== WHAT THIS TASK INVOLVES ==
Check these statements against the review message about vectorizing loops with backward dependence. For each one, answer yes if it agrees with the message or no if it does not, and quote the deciding words exactly.
1. The comment is placed at line 187 of LoopVectorizePred.cpp.
2. The message is dated August 18, 2017.
3. The concern raised is that dealing with these cases could be easier after vectorization than before.

== PASSAGE ==
[PATCH] D36113: [Loop Vectorize] Vectorize Loops with Backward Dependence

Tue Aug 15 08:05:34 PDT 2017

dberlin added a comment.

The

================
Comment at: lib/Transforms/Vectorize/LoopVectorizePred.cpp:187
+      if (MSSA->isLiveOnEntryDef(D))
+        Reordered |= checkDepAndReorder(St, Ld);
+      else if (Instruction *DefInst = dyn_cast<Instruction>(D)) {
----------------
mssimpso wrote:
> dberlin wrote:
> > DIVYA wrote:
> > > hfinkel wrote:
> > > > I'm somewhat concerned that a number of these cases are actually handling loop-invariant values, meaning that we're doing a suboptimal handling of something that LICM should handle more fully. The problem is that dealing with these after vectorization could be more difficult than before, and if we have a phase-ordering problem such that we're missing these cases, we might just end up with suboptimal code. Are you seeing these cases in practice?

== RECORDS SHOWN ==

[PBE0, Reuss's bound, as under hydrostatic pressure] zircon-type LuPO4 in I41/amd: compression modulus = 149 GPa [measured: bulk modulus 169.3 GPa (Hill average of elastic constants measured by Brillouin scattering)]
[PBEsol, Reuss's bound at 300 K, on the crystal relaxed again in that] powellite (calcium molybdate): compression modulus = 76 GPa [measured: bulk modulus 80.5 GPa (single crystal, 298 K, Reuss value from single-crystal elastic constants)]
[r2SCAN meta-GGA] monoclinic hexavanadium tridecaoxide in C2/m, monoclinic: compression modulus = 185 GPa
[LDA, Reuss's bound, as under hydrostatic pressure] layered lithium cobalt oxide in R-3m, rhombohedral: compression modulus = 167 GPa [measured: bulk modulus 141 GPa (layered rhombohedral (O3), powder, 300 K, high-pressure synchrotron XRD)]
[MS2] tetragonal dicalcium magnesium disilicate in P-421m, tetragonal: compression modulus = 96 GPa [measured: bulk modulus 93.5 GPa (powder, synchrotron X-ray diffraction)]
[DFT (PBEsol)] half-Heusler hafnium nickel tin in F-43m, cubic: compression modulus = 140 GPa
[revPBE+D3] tetragonal YLF in I41/a, tetragonal: compression modulus = 79 GPa [measured: bulk modulus 81 GPa (Voigt average of ultrasonic elastic constants)]
[RPBE, Reuss's bound, as under hydrostatic pressure] K2Mg(CO3)2 in R-3m: compression modulus = 26 GPa [measured: bulk modulus 57 GPa (single crystal, synchrotron single-crystal XRD in a diamond-anvil cell)]
[BLYP] hydroxyl topaz (Al2SiO4(OH)2) in Pnma, orthorhombic: compression modulus = 140 GPa
[RPBE] monoclinic potassium lead chloride in P21/c, monoclinic: compression modulus = 8 GPa
[vdW-DF2] C15 CaAl2 in Fd-3m, cubic: compression modulus = 50 GPa [measured: bulk modulus 47 GPa]
[HSE06, Reuss's bound, as under hydrostatic pressure] szomolnokite (FeSO4·H2O): compression modulus = 44 GPa [measured: bulk modulus 45 GPa (high-pressure diffraction)]
[RPBE] hexagonal SrIn2As2 in P63/mmc, hexagonal: compression modulus = 38 GPa
[MS2, Reuss's bound, as under hydrostatic pressure] 2H-molybdenum diselenide in P63/mmc, hexagonal: compression modulus = 11 GPa [measured: bulk modulus 45.7 GPa (2H, high-pressure X-ray diffraction)]
[r²SCANh] orthorhombic cesium thiocyanate in Pnma, orthorhombic: compression modulus = 13 GPa [measured: bulk modulus 13.2 GPa (adiabatic)]
[rVV10] cubic barium in Im-3m, cubic: compression modulus = 10 GPa [measured: bulk modulus 9.4 GPa (experimental value quoted from the phonon study of Mizuki et al. 1985)]
[r²SCAN+rVV10] cesium-I: compression modulus = 2 GPa [measured: bulk modulus 2 GPa (measurement temperature between 1 and 300 K)]
[vdW-DF3-opt2] rock-salt ytterbium monoselenide: compression modulus = 57 GPa [measured: bulk modulus 61 GPa (powder, high-pressure X-ray diffraction)]
[rVV10, Reuss's bound, as under hydrostatic pressure] dolomite calcium magnesium carbonate in R-3, rhombohedral: compression modulus = 92 GPa [measured: bulk modulus 94 GPa (dolomite)]
[optB86b-vdW, Reuss's bound, as under hydrostatic pressure] YBCO (Ba2YCu3O7): compression modulus = 121 GPa [measured: bulk modulus 125 GPa (adiabatic; optimal oxygen content, O7-δ)]
[AFQMC, under hydrostatic pressure] chalcopyrite copper gallium diselenide in I-42d, tetragonal, geometry optimized with r2SCAN (remark: in a supercell of 8 atoms, carried to the infinite crystal by the RPA): compression modulus = 78 GPa [measured: bulk modulus 71 GPa (chalcopyrite)]
[HSE06+D3] tetragonal germanium dioxide: compression modulus = 268 GPa [measured: bulk modulus 257.6 GPa (rutile structure, 298 K, adiabatic)]
[revPBE+D3] beta-alumina (NaAl11O17): compression modulus = 153 GPa [measured: bulk modulus 150 GPa (beta alumina, ceramic, nominal composition)]
[r²SCAN0] ZnAl2O4 spinel in Fd-3m: compression modulus = 227 GPa [measured: bulk modulus 207 GPa (spinel, single crystal, 298 K, adiabatic, Brillouin scattering)]
[vdW-DF3-opt2] AuGa2 in Fm-3m: compression modulus = 71 GPa
[MS2] Pb3Bi2S6 in Cmcm: compression modulus = 53 GPa
[B3LYP] YB6 in Pm-3m: compression modulus = 175 GPa [measured: bulk modulus 165.9 GPa (cubic CaB6-type, 300 K, synchrotron X-ray diffraction in diamond anvil cell)]
[r²SCAN+U] rhombohedral gadolinium iron borate in R32, rhombohedral: compression modulus = 181 GPa
[BEEF-vdW, Reuss's bound, as under hydrostatic pressure] α-arsenic (remark: it relaxed far from the starting structure): compression modulus = 6 GPa [measured: bulk modulus 59 GPa]
[r²SCAN+D3] cubic aluminum phosphide: compression modulus = 93 GPa [measured: bulk modulus 95 GPa]
[BEEF-vdW] Ti2CS MAX phase: compression modulus = 176 GPa [measured: bulk modulus 191 GPa (powder, 298 K, high-pressure XRD)]
[PBEsol, Reuss's bound at 300 K, on the crystal relaxed again in that] perovskite KCoF3 in Pm-3m: compression modulus = 75 GPa [measured: bulk modulus 76.49 GPa (perovskite, 298 K, isothermal, ultrasonic pulse)]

== YOUR RESPONSE ==
1. Yes: "Comment at: lib/Transforms/Vectorize/LoopVectorizePred.cpp:187"
2. No: "Tue Aug 15 08:05:34 PDT 2017"
3. No: "dealing with these after vectorization could be more difficult than before"